The Latest in WiMax Silicon

802.16-2004 — also known as WiMax — is almost ready for the actual prime-time. Not that the fixed wireless broadband technology has ever been out of the spotlight in the last 18 months. That won’t change during the run-up to the release of products that are actually tested for interoperability, especially with chip vendors who want the market share that should come from the WiMax mindshare.


Sequans Communications, with its headquarters in Paris, has announced two WiMax System-on-Chip (SoC) products, one for base stations, another for subscriber stations. Along with the company’s S-Cube software (for Sequans’ Software Solution), the chips are the first in the WiMax line from the fabless semiconductor company.


A principal goal: making sure subscriber stations are customer-installable. The company believes that’s a requirement for mass adoption.


Sequans’ vice president of marketing and business development, Bernard Aboussouan, says the company’s SoCs have “more capability than plain vanilla 802.16-2004.” A second version of the chip will heavily target the mobile space, specifically with the 802.16e spec that’s coming for Mobile WiMax. Sequans counts Airspan among its customers for standard WiMax equipment, but Aboussouan says Sequans is already working with other customers to get WiMax chips embedded directly into laptops and even smaller devices.


That’s not where Wavesat is going, though it wouldn’t be hard. The company said this week its own WiMax Customer Premises Equipment (CPEs, aka subscriber stations) chip would be available on a miniPCI module. While this is a standard used for making additions to laptops all the time, these modules would target Original Equipment Manufacturers (OEMs) and Original Device Manufacturers (ODMs) making CPEs.


This move, says Vijay Dube, vice president of marketing and business development at Wavesat, will do more to drive up volume on WiMax products than anything else, as Asian companies will snap up the modules to build them into products, just like they did in the past with Wi-Fi.


“It simplifies the time to market for customers,” says Dube. “It brings cost down for the overall solution.” The company has six ODMs signed up to use the miniPCI module already.


The miniPCI module will run in the 3.5GHz radio frequency band. Wavesat is offering a development platform for the miniPCI module which is powered by the company’s Evolutive WiMax DM256 chip.
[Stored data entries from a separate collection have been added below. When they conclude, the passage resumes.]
First-principles data

| compound | space group | system | theory | remark | result |
|---|---|---|---|---|---|
| Ru2IrCuAl4 | P4/mmm | neutral Ir antisite on the Ru site (site 1 of 2), 32-atom supercell | r2SCAN+rVV10 | - | density of states within about 0.4 eV of the Fermi level 0.259 states/eV per atom |
| Ti5Ru8Al3 | P2/m | neutral Ru-on-Al antisite (site 1 of 2), 32-atom cell, from the pure elements | PET-OMat-S (machine-learned potential) | - | formation energy 2.46 eV |
| ScRhNi4 | F-43m | Co dopant on a Ni site, 1 of 16 replaced | HSE03 | doubtful: the cells may be in different spin or electronic states, so their differences needn't come from the stated change | density of states within about 0.4 eV of the Fermi level 0.448 states/eV per atom; spin polarisation near the Fermi level -44.08 %; net spin moment of the cell 13.69 μB; largest spin moment on one atom 2.239 μB |
| M-yttrium tantalate | - | Ga dopant on a Ta site, 1 of 4 replaced | r2SCAN | - | net spin moment of the cell 2 μB; largest spin moment on one atom 0.684 μB |
| silica | C2/m | Fe dopant on a Si site (site 1 of 3), 1 of 12 replaced | BEEF-vdW | - | net spin moment of the cell 4 μB; largest spin moment on one atom 3.085 μB |
| BaSrRu2O6(100) surface | I-42m | 11.1 Å thick layer | HSE06 | - | largest spin moment on one atom 1.214 μB |
| Zr3Pd2In | P4/mmm | (110) surface, 8.9 Å film | PBEsol | - | density of states within about 0.2 eV of the Fermi level 1.061 states/eV per atom |
| CaGa2SiN4(100) surface | I-42m | 9.8 Å thick layer | TASK | - | ionization energy 5.29 eV |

While Wavesat isn’t necessarily targeting laptop makers with this release, Dube says WiMax will “be in laptops before 802.16e for certain applications…. the difference is hand-off. Once you want to move around from one cell site to another, you need 16e. But with a campus area, like a university campus [with one base station], 802.16-2004 will still work.”


Both companies have products in with the WiMax Forum for certification testing and expect to see a ramp-up for major product shipments late this year and on into 2006.